Based on years of research, Carrie’s factual life raising her family in the boulder-strewn landscape between the Snowy River and Snowy Mountains is adorned with heartwarming detail, bringing to life a courageous young mother.
An avid reader passionate about women in history, Ann’s curiosity in her family’s history deepened during conversations with her mother Helen, who grew up in Crookwell until she married.
When Helen gave her a companion book to the Bible passed down from Carrie to Ann’s grandmother, the idea of writing a novel began to take hold.
Helen, who died three years ago aged 95, would say she didn’t know much about their family until Ann prompted her with specific questions that elicited amazing stories.
Ann became hooked. She researched sources in the National Library, Trove, NSW State Archives, the Victorian Museum, Ancestory.com, NSW Register of births, deaths and marriages, Cooma and Goulburn libraries and ships’ logs. People’s local knowledge from the Monaro Pioneers website was also helpful.
“I found I had three second cousins through my research who all had information that they were happy to provide to me,” she said.
Carrie’s mother Louisa, a widow in New York who owned an apartment in Brooklyn, had lost her first husband and later married a grocer, Amos Vince. A convict from England who was transported to Australia and fled to New York, Amos was much older than Louisa. Finding himself in trouble again in New York he is forced to leave and set sail to Australia with Louisa and Carrie.

Author Ann Connolly overlaid her mother’s stories with meticulous research of birth and baptismal certificates and websites to bring to life the courage of a teenage mother in the mid 1800s. Photo: Ann Connolly collection.
Whether Louisa knew he was an escaped convict is open to speculation, although much information on his identity, Amos Crisp senior, is in the public domain. Arriving in Melbourne, they sailed once more to Twofold Bay (now Eden) and then continued overland by bullock dray to a property near Dalgety, Jimenbuen, which was owned by the convict’s son, also named Amos Crisp.
In no time, 16-year-old Carrie’s heart is set racing under the strong hands of George Hedger, Jimenbuen’s head stockman who teaches her to ride a horse.
Marrying secretly in Cooma a year later, Carrie and George weather the outrage from her parents and are raising three boys and three girls by the time they sail from Sydney in 1874 aboard the Windsor Castle. They strike atrocious weather almost immediately. Six weeks later their badly damaged clipper is declared a shipwreck.
The Woman from Snowy River reflects life on the sparsely settled Monaro in a feminine light. An urgent romance is followed by adventures that reveal the painful vulnerability of a stockman’s wife who prevails with underlying strength borne of necessity.
Ann’s novel is ‘faction’, a combination of real people and events and imagined characters and happenings.
“For the historical side, just about everything is fact and then I have used my imagination to build around it,” Ann said. “For example, on the first page you get the prologue, the location, dates, names – they are all real.”
The novel has a dual timeline and story thread featuring a fictional great-great-granddaughter’s research in a contemporary setting.

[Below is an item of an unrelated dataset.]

First-principles data

We ran r2SCAN+rVV10 on triclinic Ba4Si2Te5Se3 [#1] and found that its mean electron effective mass is 0.70 m_e. When orthorhombic Ba2Pd3 [#64] is calculated with r2SCAN, the reflectance (450 nm) is 46 %, the reflectance (550 nm) is 45 %, the reflectance (633 nm) is 43 % and the reflectance (650 nm) is 44 %. When tetragonal Mg3HfAu4 [#123] is calculated with r2SCAN, the formation energy is -0.58 eV/atom. When cubic MgTiCoNi [#216] is calculated with r2SCAN, the states at the Fermi level per eV per atom of its element (Ti 3d) is 0.64, the states at the Fermi level per eV per atom of its element (Co 3d) is 0.20 and the states at the Fermi level per eV per atom of its element (Ni 3d) is 0.34. When triclinic C12H11IO [#2] is calculated with r2SCAN+rVV10, the electrons per atom (filled shells, I 5p) is 4.9 and the band centre from the valence band top (filled shells, I 5p) is -1.45 eV. When orthorhombic La4PdGa3 [#25] is calculated with r2SCAN, the shear modulus is 17.7 GPa, the Young's modulus is 47.7 GPa, the Poisson ratio is 0.35, the density is 6.63 g/cm³, the hydrostatic bulk modulus is 53.4 GPa and the universal anisotropy index is 0.90. When MnZnSb [P21/m] is calculated with r2SCAN, the states at the Fermi level is 0.40 per eV per atom. We ran r2SCAN+U on tetragonal NiHfAsO6 [#102] and found that its magnetisation is 0.12 T. We ran r2SCAN on Bi2O3 [P63mc] and found that its electron density of states mass is 0.44 m_e, its effective density of conduction states at 300 K is 7.3e+18 per cm³, its distance to the next conduction band is 0.09 eV, its hole mass is 2.2 m_e, its hole density of states mass is 5.0 m_e and its effective density of valence states at 300 K is 2.8e+20 per cm³. We ran r2SCAN+rVV10 on La4GaTe3 [P2/c] and found that its electrons per atom (filled shells, Ga 4p) is 2.3, its band centre from the Fermi level (filled shells, Ga 4p) is -0.77 eV, its electrons per atom (filled shells, Te 5s) is 1.6, its band centre from the Fermi level (filled shells, Te 5s) is -11.94 eV, its electrons per atom (filled shells, Te 5p) is 4.4 and its band centre from the Fermi level (filled shells, Te 5p) is -3.66 eV. When rhombohedral TaV2C2 [#166] is calculated with r2SCAN, the resistivity times mean free path along worst axis is 10.6 ×10⁻¹⁶ Ω m². We ran r2SCAN on orthorhombic CuSc7S5 [#63] and found that its field gradient Vzz (Cu) is -3.37 ×10²¹ V/m², its field gradient's asymmetry (Cu) is 0.13, its quadrupole coupling size (Cu) is 17.9 MHz and its highest NQR line (Cu) is 8.98 MHz. We ran r2SCAN+rVV10 on tetragonal Ba5Sb2O2 [#123] and found that its distance to the next valence band is 0.00 eV. When tetragonal Ca2LaN [#129] is calculated with r2SCAN+rVV10, the states at the Fermi level is 0.58 per eV per atom. When monoclinic BaMnFeF7 [#9] is calculated with r2SCAN+U, the energy above hull is 14 meV/atom and the density is 4.69 g/cm³. We ran r2SCAN+rVV10 on tetragonal Y5SbAs4 [#87] and found that its mean Bader charge (Y) is 1.80 e, its mean Bader charge (Sb) is -1.70 e and its mean Bader charge (As) is -1.83 e. When monoclinic Mg3MnO2(BO3)2 [#12] is calculated with r2SCAN+U, the effective density of valence states at 300 K is 2.5e+19 per cm³, the distance to the next valence band of its spin is 0.45 eV and the distance to the valence top of the other spin is 0.12 eV. When HfZrO [P3m1] is calculated with r2SCAN, the nearest neighbours (Hf–O) is 2.30 Å and the nearest neighbours (Zr–O) is 2.34 Å. We ran r2SCAN on orthorhombic TiV2Pt [#40] and found that its states at Fermi level with spin-orbit coupling is 0.62 per eV per atom and its cohesive energy with spin-orbit coupling is 5.35 eV/atom. We ran r2SCAN+rVV10 on monoclinic KTlSiSe3 [#12] and found that its electrons per atom (filled shells, K 3p) is 6.0, its band centre from the valence band top (filled shells, K 3p) is -13.46 eV, its electrons per atom (filled shells, Tl 6s) is 1.9, its band centre from the valence band top (filled shells, Tl 6s) is -4.08 eV, its electrons per atom (filled shells, Tl 6p) is 1.0 and its electrons per atom (filled shells, Si 3p) is 2.3. We ran r2SCAN on orthorhombic LaRh3SiB [#63] and found that its mean Bader charge (La) is 1.60 e, its mean Bader charge (Rh) is -0.77 e, its mean Bader charge (Si) is 0.63 e and its mean Bader charge (B) is 0.10 e. We ran r2SCAN on orthorhombic Ag7O8(NO3) [#42] and found that its density is 6.50 g/cm³. When Pt2AgSn [P4/mmm] is calculated with r2SCAN, the field gradient Vzz (Ag) is -9.04 ×10²¹ V/m², the field gradient's asymmetry (Ag) is 0.00, the field gradient Vzz (Sn) is -5.74 ×10²¹ V/m² and the field gradient's asymmetry (Sn) is 0.00. When tetragonal BaCaZn [#107] is calculated with r2SCAN, the magnetisation is 0.010 T and the spin polarisation at Fermi level is -28 %.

Consequently, the lives of women across several generations emerge.
In between her research Ann attended an intense, five-day master class in writing with best-selling Australian author Fiona McIntosh in Adelaide, and online courses through the Australian Writers Centre, learning how to structure a novel correctly with plot points.
Now living at Murrumbatemen, Ann studied zoology and wildlife ecology and worked for the ACT and Australian governments in natural resource management comprising biodiversity conservation, sustainable agriculture and landcare.
The Woman from Snowy River is available online through Amazon, Dymocks, Wheelers and other distributors.